Setting up docker as a virtual Ray cluster

How severe does this issue affect your experience of using Ray?

  • High: It blocks me to complete my task.

Hi, I’m trying to set up a virtual Ray cluster to learn and demonstrate various features of Ray. I could do this stand-alone mode or set up actual virtual machines, but using docker is so much more convenient (if it worked).

Here is what I’m doing:
I have a very simple docker image. I just installed a couple of utilities to make debugging easier:

FROM continuumio/miniconda3
RUN apt update && apt install -y iputils-ping iproute2
RUN pip install "ray[all]"

I create my own network, but please note that I have also tried this without creating this cluster: docker network create simulated-cluster

I start the head node via this:

docker run \
    -dit \
    --network simulated-cluster \
    -p 6379:6379 -p 8265:8265 -p 10001:10001 -p 10002:10002 \
    --name ray-head \
test-ray-image \
    ray start --head --node-ip-address=0.0.0.0 --dashboard-host=0.0.0.0 --disable-usage-stats --block

I confirm that this works and get its internal IP, which is always 172.18.0.2

I then start worker nodes:

!docker run -dit --network simulated-cluster --name ray-worker1 test-ray-image ray start --address=ray-head:6379 --block
!docker run -dit --network simulated-cluster --name ray-worker2 test-ray-image ray start --address=ray-head:6379 --block
!docker run -dit --network simulated-cluster --name ray-worker3 test-ray-image ray start --address=ray-head:6379 --block

If I’m not using the simulated network, then worker nodes point to the IP I retrieved via addr ip.
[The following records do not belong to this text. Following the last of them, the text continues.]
Relaxed surfaces of NiFe3Al4 (P4/mmm)

Miller indices refer to the conventional cell with roughly a = 6.0 Å, c = 2.7 Å. A slab's termination, or an adsorbate's site, needn't be the most stable one. Unless it was free, the lattice is the bulk crystal's, which may come from another functional.

A (201) slab (24 Al, 18 Fe and 6 Ni atoms), relaxed in r2SCAN with the first 16 atoms held:
48
Lattice="5.892 0 0 0 8.1438 0 0 0 24.39" pbc="T T F"
Al 1.473 4.364 11.135
Al 4.419 4.364 11.135
Al 1.473 0.403 11.202
Al 4.419 0.403 11.202
Fe 0 2.384 11.168
Fe 2.946 2.384 11.168
Fe 0 6.456 11.168
Fe 2.946 6.456 11.168
Al 1.473 2.463 13.148
Al 4.419 2.463 13.148
Ni 0 0.464 13.201
Ni 2.946 0.464 13.201
Fe 0 4.536 13.201
Fe 2.946 4.536 13.201
Al 1.473 6.608 13.255
Al 4.419 6.608 13.255
Al 1.473 3.987 6.924
Al 4.419 3.987 6.924
Al 1.473 8.071 6.937
Al 4.419 8.071 6.937
Fe 0 6.006 7.067
Fe 2.946 6.006 7.067
Fe 0 1.936 7.233
Fe 2.946 1.936 7.233
Fe 0 0.289 9.078
Fe 2.946 0.289 9.078
Ni 0 4.359 9.067
Ni 2.946 4.359 9.067
Al 1.473 6.343 9.136
Al 4.419 6.343 9.136
Al 1.473 2.361 9.211
Al 4.419 2.361 9.211
Al 1.473 0.486 15.164
Al 4.419 0.486 15.164
Fe 0 6.673 15.229
Fe 2.946 6.673 15.229
Fe 0 2.549 15.3
Fe 2.946 2.549 15.3
Al 1.473 4.686 15.275
Al 4.419 4.686 15.275
Fe 0 0.823 17.171
Fe 2.946 0.823 17.171
Ni 0 4.777 17.204
Ni 2.946 4.777 17.204
Al 1.473 6.778 17.268
Al 4.419 6.778 17.268
Al 1.473 2.849 17.467
Al 4.419 2.849 17.467

A (110) slab (24 Al, 18 Fe and 6 Ni atoms), relaxed in r2SCAN:
48
Lattice="5.5921 0 0 0 8.3525 0 0 0 24.6696" pbc="T T F"
Al 1.378 0.125 6.946
Al 4.214 0.125 6.946
Al 1.344 4.191 7.035
Al 4.248 4.191 7.035
Fe 2.796 2.183 7.088
Ni 0 2.138 7.247
Fe 0 6.34 7.214
Fe 2.796 6.308 7.164
Fe 2.796 4.163 9.128
Fe 2.796 8.334 9.147
Al 1.387 2.127 9.225
Al 4.205 2.127 9.225
Ni 0 4.175 9.162
Fe 0 8.337 9.172
Al 1.398 6.201 9.303
Al 4.194 6.201 9.303
Al 1.412 4.187 11.226
Al 4.18 4.187 11.226
Fe 0 2.06 11.32
Fe 2.796 2.065 11.31
Ni 0 6.239 11.324
Fe 2.796 6.234 11.305
Al 1.414 8.289 11.311
Al 4.178 8.289 11.311
Fe 0 4.135 13.348
Ni 0 8.309 13.343
Al 1.412 2.009 13.441
Al 4.18 2.009 13.441
Fe 2.796 4.131 13.358
Al 1.414 6.259 13.356
Al 4.178 6.259 13.356
Fe 2.796 8.315 13.363
Al 1.387 4.069 15.443
Al 4.205 4.069 15.443
Al 1.398 8.348 15.364
Al 4.194 8.348 15.364
Ni 0 2.021 15.505
Fe 2.796 2.032 15.54
Fe 0 6.211 15.496
Fe 2.796 6.214 15.521
Ni 0 4.058 17.421
Fe 0 8.209 17.453
Fe 2.796 8.24 17.503
Al 1.344 2.005 17.633
Al 4.248 2.005 17.633
Fe 2.796 4.013 17.579
Al 1.378 6.071 17.721
Al 4.214 6.071 17.721

A (320) slab (56 Al, 42 Fe and 14 Ni atoms), relaxed in r2SCAN:
112
Lattice="5.5921 0 0 0 21.2752 0 0 0 25.6169" pbc="T T F"
Fe 2.796 19.837 7.143
Fe 0 19.9 7.137
Al 1.34 17.71 7.439
Al 4.252 17.71 7.439
Al 1.39 6.772 7.592
Al 4.203 6.772 7.592
Fe 2.796 15.719 7.842
Fe 2.796 4.85 7.938
Ni 0 4.85 7.981
Ni 0 15.687 7.984
Al 1.383 13.637 8.107
Al 4.21 13.637 8.107
Al 1.392 2.842 8.167
Al 4.2 2.842 8.167
Fe 2.796 0.721 8.552
Fe 0 0.751 8.595
Fe 0 11.554 8.817
Fe 2.796 11.567 8.801
Al 1.409 9.414 9.069
Al 4.183 9.414 9.069
Al 1.399 19.961 9.252
Al 4.193 19.961 9.252
Ni 0 7.417 9.485
Fe 2.796 7.393 9.471
Fe 2.796 17.933 9.497
Ni 0 17.945 9.555
Al 1.389 5.35 9.936
Al 4.203 5.35 9.936
Al 1.389 15.954 9.95
Al 4.203 15.954 9.95
Fe 0 3.229 10.334
Fe 2.796 3.235 10.323
Fe 0 13.861 10.321
Fe 2.796 13.854 10.305
Al 1.424 1.134 10.727
Al 4.169 1.134 10.727
Al 1.392 11.815 10.913
Al 4.2 11.815 10.913
Ni 0 9.788 11.117
Fe 2.796 9.813 11.137
Ni 0 20.419 11.215
Fe 2.796 20.406 11.2
Al 1.413 7.797 11.496
Al 4.179 7.797 11.496
Al 1.416 18.391 11.536
Al 4.176 18.391 11.536
Fe 0 5.711 12.026
Fe 2.796 5.711 12.015
Fe 0 16.322 12.012
Fe 2.796 16.324 12
Al 1.408 3.623 12.446
Al 4.184 3.623 12.446
Al 1.416 14.246 12.427
Al 4.176 14.246 12.427
Ni 0 1.576 12.712
Fe 2.796 1.597 12.746
Fe 2.796 12.242 12.869
Ni 0 12.263 12.903
Al 1.408 10.216 13.169
Al 4.184 10.216 13.169
Al 1.416 20.869 13.189
Al 4.176 20.869 13.189
Fe 0 8.128 13.59
Fe 2.796 8.129 13.601
Fe 0 18.793 13.604
Fe 2.796 18.79 13.615
Al 1.413 6.042 14.12
Al 4.179 6.042 14.12
Al 1.416 16.723 14.08
Al 4.176 16.723 14.08
Ni 0 14.695 14.401
Fe 2.796 14.708 14.415
Fe 2.796 4.026 14.479
Ni 0 4.051 14.499
Al 1.392 2.024 14.702
Al 4.2 2.024 14.702
Al 1.424 12.705 14.888
Al 4.169 12.705 14.888
Fe 0 10.61 15.281
Fe 2.796 10.604 15.292
Fe 0 21.253 15.295
Fe 2.796 21.26 15.311
Al 1.389 8.489 15.679
Al 4.203 8.489 15.679
Al 1.389 19.16 15.665
Al 4.203 19.16 15.665
Ni 0 6.422 16.131
Fe 2.796 6.446 16.145
Ni 0 17.169 16.061
Fe 2.796 17.181 16.118
Al 1.399 15.153 16.364
Al 4.193 15.153 16.364
Al 1.409 4.425 16.546
Al 4.183 4.425 16.546
Fe 0 2.285 16.799
Fe 2.796 2.272 16.815
Fe 0 13.088 17.021
Fe 2.796 13.118 17.063
Al 1.392 10.997 17.449
Al 4.2 10.997 17.449
Al 1.382 0.202 17.509
Al 4.21 0.202 17.509
Ni 0 8.989 17.635
Ni 0 19.427 17.631
Fe 2.796 8.99 17.678
Fe 2.796 19.397 17.775
Al 1.39 7.067 18.024
Al 4.203 7.067 18.024
Al 1.34 17.405 18.176
Al 4.252 17.405 18.176
Fe 0 15.215 18.478
Fe 2.796 15.277 18.472

A (210) slab (32 Al, 24 Fe and 8 Ni atoms), relaxed in r2SCAN:
64
Lattice="5.5921 0 0 0 13.2254 0 0 0 24.6899" pbc="T T F"
Fe 2.796 11.691 6.997
Fe 0 11.626 7.118
Al 1.342 0.57 7.604
Al 4.25 0.57 7.604
Al 1.388 7.443 7.75
Al 4.204 7.443 7.75
Fe 2.796 9.381 8.196
Ni 0 9.336 8.338
Fe 2.796 2.463 8.375
Ni 0 2.469 8.528
Al 1.387 4.479 8.991
Al 4.206 4.479 8.991
Al 1.411 11.216 9.132
Al 4.181 11.216 9.132
Fe 0 6.543 9.621
Fe 2.796 6.544 9.611
Fe 2.796 0.027 9.727
Fe 0 0.006 9.757
Al 1.41 8.627 10.272
Al 4.182 8.627 10.272
Al 1.385 1.996 10.462
Al 4.207 1.996 10.462
Ni 0 3.942 11.045
Fe 2.796 3.926 11.018
Ni 0 10.547 11.037
Fe 2.796 10.547 11.025
Al 1.411 5.866 11.662
Al 4.181 5.866 11.662
Al 1.412 12.488 11.727
Al 4.18 12.488 11.727
Fe 0 7.915 12.255
Fe 2.796 7.906 12.26
Fe 0 1.272 12.434
Fe 2.796 1.282 12.43
Al 1.411 3.321 13.028
Al 4.181 3.321 13.028
Al 1.412 9.925 12.963
Al 4.18 9.925 12.963
Ni 0 5.246 13.645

Logs seem to show that worker nodes are running ok as well. What’s more, I can access the dashboard via http://localhost:8265!

It seems to me that the network is up! I now tried to do some computation on it. Note that the next bit of code is being run on the host machine, not inside any of the docker containers:

ray.init("ray://localhost:6379")

@ray.remote
def test():
    return "Hello from Ray!"

The the host name, I have tried localhost, the IP from addr ip, the port 10001 and countless other permutations but I just can’t get it to work. Sometimes this code just sits there forever, in this case, I have been getting connection timeouts.

Any ideas what I could be doing wrong?

Hi @Shahbaz_Chaudhary, Ray client is generally discouraged. Can you run your script inside the docker container?